I wrote a set of scripts that will automatically find rare words in a book or text. 1. The first script will FTP a very large number of ascii coded classic books from the gutenberg project (www.gutenberg.org). 2. The second one computes a histogram of word frequencies for all those books. 3. The third one takes the text where one wants to find rare words. It will start by showing all the words in it with count 0 in the histogram, then the ones with count 1 and so on. The user chooses manually which words he wants to include in the glossary and then chooses to stop as the scripts starts showing words with higher counts. 4. The chosen words are looked up automatically on web dictionary. 5. We have our glossary ready! The next step is unimplemented but what follows is to generate a TeX file for type-setting the ascii book with the dictionary terms as footnotes or as a glossary on the back.

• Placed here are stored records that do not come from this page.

ML-DFT-r2SCAN gives Ca2RhZn6 (No. 164) a formation energy of -0.32 eV per atom.
ML-r2SCAN+U gives the (001) CsBa2Cr2F11 surface (No. 139) (from the bulk band edges) an ionization energy of 5.87 eV.
ML-DFT-r2SCAN gives Cu on amorphous SiO2 (remark: a learned potential made the glass) a unrelaxed work of separation of 0.46 J/m².
ML-DFT-r2SCAN predicts that the (21-31) Li6NiGa2 surface (No. 166) has a work function of 2.90 eV.
an ML model of a dielectric-dependent hybrid + SOC gives La0.5Bi0.5ScO3/BiScO3 on Ba0.5Ca0.5SnO3(001) (remark: this method failed a lab check) a hole barrier from the first layer into the second of -0.01 eV.
ML-r2SCAN+rVV10 gives F-43m InAs(110) on P-421m BaTe3(001) (remark: this method failed a lab check) a work of separation of 0.55 J/m².
ML-r2SCAN+rVV10 predicts that glassy SiSe (atomic ratio Si:Se = 7:93) (remark: a learned potential made the glass) has a formation energy of -0.01 eV/atom.
ML-r2SCAN+rVV10 gives La3PtTe (No. 11) an estimated band gap of 0.00 eV.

Estimates, from a fitted model

For each compound: ML-estimated tensile modulus [GPa]; ML-estimated Debye temperature [K]; ML-estimated shear modulus [GPa]
Zr2Cr2O7, 280 640 110
Ti0.33V0.67C, 480 925 210
B6H16IN, 15 260 5.9
Br5CoSr5 [C2/m], 27 170 10
CaB2H14N2, 24 388 10
La0.96Ca0.04 [P63/mmc], 34 144 13
Ge0.33Fe0.3015Ni0.0335Sn0.335, 150 348 62
Zr0.39Nb0.61C [Fm-3m], 470 754 200
Ge2.9285Ni1.7495Co0.3Cr0.022, 160 361 62
AlC4GeLi6, 110 570 44
Bi2LiMoO6 [P21/c], 80 283 34
Ti0.66V0.34S, 200 502 80
ScO0.2S0.8Br, 44 233 18
HfSb2ZnZr2, 160 299 61
Nb5.061Ge1.6492Sn0.7068Ga0.583, 230 367 90
Hf2S7Sr3, 90 292 37
H2O2Sr, 48 337 20
CdF1.8Cl0.2 [Pnma], 69 286 27
Ti0.216Cr0.144Ta0.43V0.21C [Fm-3m], 470 662 200
Ti0.97Zr0.03B1.97, 569 1188 260
Mn3Sn0.7Ge0.3N0.76, 150 355 60
Ta0.2V0.8C, 470 809 210
Se6Br2O11, 33 213 13
C2Fe3Si, 300 618 110
Sc1.36Yb0.64Si2O7 [C2/m], 210 592 72
Ba2V1.98Mo0.02O7, 56 292 22
Nd2S7Ti2, 90 327 37
Cu0.92Ni4Sb1.6Ge10.4 [Im-3], 130 321 50
Zr0.65W0.35C, 460 648 190
CrCoRu, 300 474 110
SrSm2Fe2Hg2O9, 120 322 46
Zn7N3, 130 365 51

Estimates from a network trained on simulations for known or invented materials

* MgMoO4 (F-43m): ML-r²SCAN electronic permittivity by r2SCAN 2.12
* CaCr2Fe4P2O16 (P-1): ML-r2SCAN and HSE06 electronic permittivity 4.28
* monoclinic Sc2Po5Nb4O21 (C2, No. 5): ML-HSE06 electronic permittivity 5.81
* rhombohedral ordered Mg0.75Cd0.25O (R-3m, No. 166): ML-r²SCAN electronic permittivity 3.58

Learned estimates of DFT results for possibly hypothetical materials (not calculations):

crystal, symmetry, functional, κ_min [W/(m·K)]
hexagonal I1 K1 O16 Pb1 Rb2 W3, "P6_3mc, #186", ML-r2SCAN meta-GGA, 0.78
## La1 N2 Sc1 [P6₃/mmc]
ML-r²SCAN results
remark: without LO-TO splitting
highest Γ-point phonon frequency: 576 cm-1

## TiAl on GaN(10-10)
ML-r2SCAN with HSE06 band edges results
remark: this method failed a lab check
Schottky barrier height for electrons: 0.63 eV

## Bi1 O8 Tb1 V2 [I4̄m2], Va_{Tb}×, μ_Tb at the Tb-rich limit
ML-r²SCAN results
E_f: 14.90 eV

## Ga2 Ge2 Ta1 [Pmma], Ga–Ge exchange defect, charge: 0
ML-r²SCAN results
ΔE for site exchange of a nearby atom pair: 0.17 eV

## cobalt metal [I4̄3m], isolated Al impurity
ML-r²SCAN results
dissolution energy from the elemental solute: -0.92 eV

## crystalline W₃MoC₄/amorphous SiO₂ gate stack
ML-r²SCAN results
remark: a learned potential made the glass
unrelaxed interfacial separation energy per unit area: 0.60 J/m2

## β-Ga₀.₇₅Al₁.₂₅O₃/β-In₀.₅Al₀.₅GaO₃ heterostructure, pseudomorphic on β-Al₀.₂₅In₀.₂₅Ga₁.₅O₃(010)
an ML model of a dielectric-dependent hybrid+SOC results
remark: this method failed a lab check
conduction band offset ΔE_c (positive if lower in β-Al₁.₂₅Ga₀.₇₅O₃): -1.32 eV

## boron(III) chloride [P6₃/m]
ML-r2SCAN+rVV10 results
remark: without LO-TO splitting
highest Γ-point phonon frequency: 984 cm-1

## Al1 Bi2 K2 Na1 [I4̄2m]
ML-r2SCAN+rVV10 results
average electron effective mass: 0.095 m₀

## Al3 As5 Ba3 [R3̄c], Co_{Al}
ML-HSE06 results
remark: further charges may be stable
E(0/−) - E_VBM: 0.27 eV

## amorphous N88Cu6Si6 oxide
ML-r2SCAN+rVV10 results
remark: a learned potential made the glass
modulus of elasticity: 38.0 GPa

## amorphous Ti-doped SiO₂ (19 cation % Ti)
an ML model of a learned potential results
mass density ρ_m: 2.34 g/cm^3

## Al1 Lu1 Se3 Te1 Zn1 [P2₁]
ML-r2SCAN+rVV10 results
ΔH_f: -1.18 eV/atom

## K2 O12 Pt1 Te3 [R3̄m], (101̄4) surface plane
ML-r2SCAN+U results
ionization potential (IP): 5.77 eV

## amorphous B3Te88Se9
ML-r2SCAN+rVV10 results
remark: a learned potential made the glass
energy of formation ΔE_f: 0.11 eV/atom

## Al4 Cr5 O20 Si4 [Cm]
ML-HSE06 results
predicted energy band gap: 2.72 eV

## Al₀.₆₈₇₅In₀.₃₁₂₅N/Mg₀.₁₈₇₅Cd₀.₁₂₅Zn₀.₆₈₇₅O heterostructure, pseudomorphic on ZnO(0001)
ML-HSE06+SOC results
remark: this method failed a lab check
valence band offset ΔE_v (positive if lower in Mg₀.₁₈₇₅Cd₀.₁₂₅Zn₀.₆₈₇₅O): -0.02 eV

## ScTaO₄(010) covered by La₂SiO₅(100)
ML-r2SCAN+rVV10 results
remark: this method failed a lab check
W_sep: 1.27 J/m2

## Ga1 Mo3 Si5 [I4mm], (001) surface plane
ML-r²SCAN results
surface energy σ: 2.03 J/m2

## Nb5Fe4As4 [I4/m]
ML-PBEsol results
compression modulus: 215 GPa

## Cr1 Ga1 Ru2 [Fm3̄m], (331) surface plane
ML-r²SCAN results
vacuum work function: 4.47 eV

## amorphous As23Ga30Ge20Se27
ML-r²SCAN results
remark: a learned potential made the glass
DC dielectric constant: 16.7

## CoSn₂ on top of 3C-SiC(001)
ML-r2SCAN with HSE06 band edges results
remark: this method failed a lab check
Schottky barrier height for electrons: 0.58 eV

## B1 Be1 Ni3 [Im3̄], (111) surface plane
ML-RPBE results
RPBE adsorption energy of CO: -1.50 eV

Replies are listed 'Best First'.
RE: Glossary maker
by vroom (His Eminence) on Apr 26, 2000 at 03:08 UTC
RE: Glossary maker
by gregorovius (Friar) on Apr 27, 2000 at 00:46 UTC
    Not an anonymous monk any more! I chose to be called gregorovius. I just posted the code on the Catacombs, but it somehow deletes all the newlines on it, even though when I edit it I do see the newlines. I don't know if it has to do with my clunky netscape 4.07. Has anybody had this problem?
RE: Glossary maker
by buzzcutbuddha (Chaplain) on Apr 26, 2000 at 16:11 UTC
    I too would like to see those scripts...
RE: Glossary maker
by Simplicus (Monk) on Apr 26, 2000 at 17:36 UTC
    me too, very much.
    Simplicus
RE: Glossary maker
by Keighvin (Novice) on Apr 26, 2000 at 20:30 UTC
    We need more registered monks to get credit for this kind of excellent craft.